To fix the lack of common sense, they suggest using Reward Machines.

  • The Analogy: Think of this as a GPS that changes the rules as you drive.
    • When you are on the highway, the machine says, "Okay, speed is important."
    • When you enter a school zone, the machine instantly switches to a new set of rules: "Stop! Look for kids!

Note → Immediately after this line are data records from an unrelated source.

V2O3 (P-1)
functional: HSE06
computed least direct gap: 2.58 eV
experimental value: V2O3 (monoclinic, antiferromagnetic insulator, C2/c): band gap = 0.75 eV (single crystal, optical conductivity)

MoSc$_{6}$O$_{12}$ (No. 148)
functional: GW (G0W0 from r2SCAN)
computed least direct gap: 4.17 eV
quasiparticle weight at valence top: 0.74
quasiparticle weight at conduction bottom: 0.76
computed band gap with spin-orbit coupling: 4.08 eV
computed least direct gap with spin-orbit coupling: 4.13 eV

Fe3TeO8 (P2)
functional: HSE06
computed least direct gap: 1.24 eV
computed band gap with spin-orbit coupling: 1.17 eV

YbFrSe$_{2}$ (No. 166)
functional: HSE06
computed least direct gap: 1.70 eV

CrSr$_{2}$O$_{4}$Cl (No. 57)
functional: HSE06
computed least direct gap: 2.40 eV

Bi$_{2}$YbCaK$_{2}$ (No. 115)
functional: HSE06
computed least direct gap: 1.44 eV
computed band gap with spin-orbit coupling: 0.86 eV
computed least direct gap with spin-orbit coupling: 0.89 eV

K$_{3}$CsSb$_{2}$O$_{5}$ (No. 8)
functional: HSE06
computed least direct gap: 4.10 eV
computed band gap with spin-orbit coupling: 4.03 eV
computed least direct gap with spin-orbit coupling: 4.08 eV

6H-perovskite Ru$_{2}$ZnBa$_{3}$O$_{9}$
functional: HSE06
computed least direct gap: 2.71 eV

PuScCa$_{2}$N$_{4}$ (No. 10)
functional: HSE06
computed least direct gap: 1.82 eV

TiIn$_{3}$Y$_{3}$S$_{8}$ (No. 166)
functional: HSE06
computed least direct gap: 0.30 eV
computed band gap with spin-orbit coupling: 0.30 eV
computed least direct gap with spin-orbit coupling: 0.30 eV

NpPbBa$_{2}$O$_{6}$ (No. 12)
functional: HSE06
computed least direct gap: 2.98 eV

C$_{12}$H$_{8}$F$_{2}$N$_{2}$ (No. 14)
functional: r2SCAN+rVV10
computed least direct gap: 1.92 eV

Cs$_{2}$SeCl$_{4}$ (No. 139)
functional: HSE06
computed least direct gap: 3.48 eV
computed band gap with spin-orbit coupling: 3.44 eV

C$_{6}$H$_{4}$N$_{2}$O$_{4}$ (No. 14)
functional: HSE06
computed least direct gap: 3.51 eV
computed band gap with spin-orbit coupling: 3.49 eV

PaRbTe$_{3}$ (No. 194)
functional: HSE06
computed least direct gap: 0.15 eV
computed band gap with spin-orbit coupling: 0.27 eV
computed least direct gap with spin-orbit coupling: 0.27 eV

Na4NpS5 (I4/m)
functional: HSE06
computed least direct gap: 1.56 eV

CdKPO$_{4}$ (No. 63)
functional: HSE06
computed least direct gap: 4.76 eV
computed band gap with spin-orbit coupling: 4.37 eV

MnTl$_{3}$K$_{3}$O$_{8}$ (No. 166)
functional: HSE06
computed least direct gap: 2.39 eV
computed band gap with spin-orbit coupling: 2.26 eV

CdAg$_{2}$SBr$_{2}$ (No. 36)
functional: HSE06
computed least direct gap: 2.26 eV
computed band gap with spin-orbit coupling: 2.16 eV

Zr$_{4}$YLa$_{3}$O$_{14}$ (No. 166)
functional: HSE06
computed least direct gap: 5.31 eV
computed band gap with spin-orbit coupling: 5.26 eV

ZrEr$_{3}$K$_{3}$S$_{8}$ (No. 166)
functional: r2SCAN+rVV10
remark: 4f levels left out
computed least direct gap: 2.15 eV

NaMgAuTe2 (P2/c)
functional: HSE06
computed least direct gap: 2.01 eV
computed band gap with spin-orbit coupling: 1.70 eV
computed least direct gap with spin-orbit coupling: 1.88 eV

Ge3(BF4)F5 (P21/c)
functional: HSE06
computed least direct gap: 6.39 eV
computed band gap with spin-orbit coupling: 6.34 eV

KTlAgF6 (C2)
functional: HSE06
computed least direct gap: 3.07 eV
computed band gap with spin-orbit coupling: 3.03 eV

C14H13NO5 (P-1)
functional: r2SCAN+rVV10
computed least direct gap: 2.60 eV

BaGeS$_{3}$ (No. 14)
functional: r2SCAN+rVV10
computed least direct gap: 1.94 eV

C$_{6}$H$_{4}$N$_{2}$O (No. 14)
functional: HSE06
computed least direct gap: 3.43 eV
computed band gap with spin-orbit coupling: 3.38 eV

CuAgNaF$_{5}$ (No. 15)
functional: r2SCAN
computed least direct gap: 0.34 eV

CaFeTeO6 (P312)
functional: HSE06
computed least direct gap: 1.77 eV
computed band gap with spin-orbit coupling: 1.62 eV

GeNb2O6 (Cc)
functional: GW (G0W0 from r2SCAN)
computed least direct gap: 3.30 eV
quasiparticle weight at valence top: 0.77
quasiparticle weight at conduction bottom: 0.77
computed band gap with spin-orbit coupling: 3.25 eV
computed least direct gap with spin-orbit coupling: 3.29 eV

PbSHBr (No. 12)
functional: HSE06
computed least direct gap: 3.10 eV
computed band gap with spin-orbit coupling: 2.54 eV
computed least direct gap with spin-orbit coupling: 2.76 eV

Pb$_{3}$As$_{2}$O$_{8}$ (No. 14)
functional: HSE06
computed least direct gap: 4.74 eV
computed band gap with spin-orbit coupling: 4.42 eV
computed least direct gap with spin-orbit coupling: 4.44 eV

Simulation summary

According to HSE12s, InAg2ScO4 (space group P-3m1, No. 164) has a calculated electronic band gap of 2.4 eV.
At the DFT-PBEsol level, Cd4Se3Te (space group R3m, No. 160) shows a calculated electronic band gap of 0.0 eV.
At the DFT-PBEsol level, NiCoMoSi3 (space group Pm, No. 6) shows a calculated electronic band gap of 0.0 eV.
At the DFT-r2SCAN level, the (110) surface of Cs2TcBr6 (space group Fm-3m) (11.1 Å film) shows a calculated electronic band gap of 0.0 eV.
According to DFT-HSE06, a film, in (010) orientation, of BiRh6Mg5 (about 13 Å thick ({110} on the underlying cubic axes), with Li for the outermost Mg) has a calculated electronic band gap of 0.0 eV.
At the DFT-HSE06 level, a (11-20) slab of Ni3CoFe2 (space group P-3m1, No. 164) (3.7 Å film) shows a calculated electronic band gap of 0.0 eV.
According to DFT-HSE06, ZnMgSSe (space group Cm, No. 8) has a calculated electronic band gap of 3.1 eV.
According to DFT-PBEsol, a (100) slab of VZn2O4 (space group C2/m, No. 12) (10.2 Å film) (remark: doubtful: the gap is so narrow that the bands may be crossed or inverted) has a calculated electronic band gap of 0.1 eV.
According to DFT-HSE06, AgNaF2 (space group R-3m, No. 166) has a calculated electronic band gap of 3.6 eV.
According to OFR2, AlRu2Lu3 (space group P4/mmm, No. 123) has a calculated electronic band gap of 0.0 eV.
At the r²SCAN+D3(BJ)-ATM level, a (001) slab of V (space group Pm-3n, No. 223) (11.2 Å film) shows a calculated electronic band gap of 0.0 eV. Experiment gives bulk V (Im-3m) a band gap of 0 eV (a metal, no gap).
At the LC-ωPBE level, Ge2TeSSe2 (space group P21, No. 4) shows a calculated electronic band gap of 6.1 eV.
At the DFT-r2SCAN level, Mn3FeB4 (space group Pm) shows a calculated electronic band gap of 0.0 eV.
At the DFT-PBEsol level, a (11-20) slab of NiCo3Ru2 (space group P3m1, No. 156) (6.5 Å film) shows a calculated electronic band gap of 0.0 eV.
According to DFT-HSE06, a (100) slab of Ag4Au3Mg2 (space group C2/m, No. 12) (8.7 Å film) has a calculated electronic band gap of 0.0 eV.
According to DFT-HSE06, KFeCl4 (space group P21/c) has a calculated electronic band gap of 3.7 eV.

With PBEsol, we obtain for rhombohedral ordered SnS$_{0.25}$Te$_{0.75}$ [#166] (remark: without LO-TO splitting) a top optical phonon of 184 cm-1.

With rSCAN, we obtain for hexagonal LaIrPt [#187] (in the unit cell of LaIrNi) a density of states within about 0.2 eV of the Fermi level of 0.430 states/eV per atom and a mean Fermi velocity of 2.701 10⁵ m/s.

With WC, we obtain for rhombohedral CdSnSeTe [#160] a hole mass (harmonic mean over directions) of 0.307 m_e.

Calculations on trigonal Cs$_3$NaMoWO$_8$ [#156] (ε$_{biax}$ = -1% in the (0001) plane) with r2SCAN yield a static permittivity of 7.6.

Calculated properties

3C-silicon carbide, neutral Si vacancy defect, simulation box of 32 atoms
functional: DFT (PBE)
average outward movement of the atoms coordinating the defect site: 0.174 Å
maximum change in position of a host atom: 0.174 Å

Al₄GaN₅ (R3m), neutral Ga antisite on the Al site (site 2 of 4), simulation box of 40 atoms
functional: DFT (PBEsol)
average outward movement of the atoms coordinating the defect site: 0.045 Å
maximum change in position of a host atom: 0.054 Å

SnSi₅Ge₆ (Pm), neutral Ge antisite on the Si site (site 4 of 5), simulation box of 24 atoms
functional: DFT (PBE)
average outward movement of the atoms coordinating the defect site: 0.040 Å
maximum change in position of a host atom: 0.045 Å

Al₃GaO₆ (R3̄), neutral Al vacancy defect (site 1 of 2), simulation box of 40 atoms
functional: DFT (PBE)
average outward movement of the atoms coordinating the defect site: 0.121 Å
maximum change in position of a host atom: 0.316 Å

Ge₃Si (R3̄m), neutral Si vacancy defect, simulation box of 72 atoms
functional: DFT (PBE)
average outward movement of the atoms coordinating the defect site: -0.231 Å
maximum change in position of a host atom: 0.389 Å

ScAl₂InO₆ (R3), neutral In antisite on the Sc site, simulation box of 40 atoms
functional: r2SCAN meta-GGA
average outward movement of the atoms coordinating the defect site: 0.037 Å
maximum change in position of a host atom: 0.040 Å

Sr₂TiO₄ (strontium orthotitanate) (Fmmm), neutral Sr vacancy defect, (110) biaxial strain ε = -2% (indexed on the ordered crystal's axes), 35 atoms per cell
functional: DFT (PBE)
average outward movement of the atoms coordinating the defect site: 0.124 Å
maximum change in position of a host atom: 0.241 Å

Ti₂CuAl (Pmmm), neutral Cu antisite on the Al site, simulation box of 32 atoms
functional: DFT (PBEsol)
average outward movement of the atoms coordinating the defect site: -0.021 Å
maximum change in position of a host atom: 0.034 Å

ThCu₂ (P6/mmm), neutral Th vacancy defect, simulation box of 36 atoms
functional: r2SCAN meta-GGA
average outward movement of the atoms coordinating the defect site: -0.042 Å
maximum change in position of a host atom: 0.132 Å

Ga₂NP (P3m1), neutral N antisite on the P site (site 2 of 3), simulation box of 36 atoms
functional: DFT (PBEsol)
average outward movement of the atoms coordinating the defect site: -0.295 Å
maximum change in position of a host atom: 0.380 Å

Si₄CGe₃ (R3m), neutral Ge antisite on the Si site (site 3 of 4), simulation box of 32 atoms
functional: r2SCAN meta-GGA
average outward movement of the atoms coordinating the defect site: 0.051 Å
maximum change in position of a host atom: 0.054 Å

Mn5O8 (C2/m), neutral O vacancy (site 2 of 3), 26-atom cell
functional: DFT (PBE)
average outward movement of the atoms coordinating the defect site: 0.058 Å
maximum change in position of a host atom: 0.176 Å

Pt₅InPb (P4/mmm), neutral Pb vacancy defect, simulation box of 28 atoms
functional: DFT (PBE)
average outward movement of the atoms coordinating the defect site: -0.046 Å
maximum change in position of a host atom: 0.057 Å

WMoTe₄ (P6̄m2), neutral Te antisite on the W site, simulation box of 24 atoms
functional: PBE+D3(BJ)
average outward movement of the atoms coordinating the defect site: 0.247 Å
maximum change in position of a host atom: 0.572 Å

BaTaAu4Al4 (P4mm), neutral Au-on-Al antisite (site 2 of 3), 30-atom cell
functional: DFT (PBE)
average outward movement of the atoms coordinating the defect site: 0.100 Å
maximum change in position of a host atom: 0.472 Å

Mn2NiO3 (P-3m1), neutral Mn vacancy, 48-atom cell
functional: DFT (PBE)
average outward movement of the atoms coordinating the defect site: 0.136 Å
maximum change in position of a host atom: 0.356 Å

DFT results

* WMoSe4 (P-6m2), Ga substituting for W, 1 in 4: r2SCAN+rVV10 (remark: doubtful) total spin magnetic moment of the cell 0.216 μ_B, highest spin moment of any atom 0.025 μ_B
* Sc4Ge2Sb (I-42d), Si substituting for Ge, 1 in 8: optB88-vdW density of states within about 0.4 eV of the Fermi energy 0.770 states/eV per atom
* MoCoGa (F-43m), (110) surface, 5.9 Å film: r2SCAN nearest-neighbor distance averaged over all atoms 2.369 Å, film thickness t from the outermost nuclear positions 4.022 Å, minimum distance between any two atoms 2.332 Å
* Hf3Zr3PdSb2 (No. 157): r2SCAN length of lattice vector a 7.790 Å, lattice parameter c 3.691 Å
* CsCuF3 (No. 140): PBEsol density of states within about 0.4 eV of the Fermi energy 0.217 states/eV per atom
* Ag2Cu2TeO6 (No. 12): PBEsol (remark: not the ground state) min. optical phonon freq. at Γ (imag. as negative) 51.81 cm^-1
* Sc3Cu2Ga9 (No. 71): TM (remark: doubtful: it includes the strain energy of another functional's geometry) formation energy from the elements -0.5 eV per atom
* Sr3Co2O4Cl2 (No. 139), (1 0 1)-oriented surface, t_film = 11.4 Å: r2SCAN surface energy γ 0.7 J/m²
* Ti5MoZn4 (No. 123), (1 1 0)-oriented surface, t_film = 4.5 Å: HSE06 density of states within about 0.2 eV of the Fermi energy 0.553 states/eV per atom
* tetragonal PtS, Be_Pt, 1 of 16 replaced: SevenNet-l3i5 (machine-learned potential) substitution energy E_sub -0.2 eV
* Sc6MnGa5 (Immm), Mg substituting for Sc (next to 6 Ga, 2 Mn and 6 Sc), 1 in 12: r2SCAN length of lattice vector a 4.684 Å, unit-cell parameter b 6.578 Å, lattice parameter c 13.96 Å, ⟨dNN⟩ (dopant site, 14-fold coordination) 3.019 Å, lattice volume change on a per-atom basis -0.379 %
* LuLi2Ag3 (No. 164): SOGGA formation energy from the elements -0.1 eV per atom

Slow down!"
    • This allows the robot to adapt its "scorecard" to the situation, just like a human driver does.

6. The Missing Safety Check

Finally, the paper points out a scary gap: We have no way to automatically test if the scorecard is broken.

  • Currently, if a researcher designs a new scorecard, they have to manually check if it makes the robot do stupid things.
  • The authors say we need a "Safety Inspector" tool that automatically runs thousands of crazy scenarios (like a deer jumping out, or a tire blowing out) to see if the robot's scorecard makes it behave safely.

The Bottom Line

The paper concludes that while Reinforcement Learning is a powerful tool for self-driving cars, we are currently teaching them with a broken grading system. We need to move away from "guessing the right numbers" and toward structured Rulebooks and context-aware systems that understand that driving in a snowstorm is different from driving on a sunny track. Until we fix the scorecard, the robot driver will never be truly safe.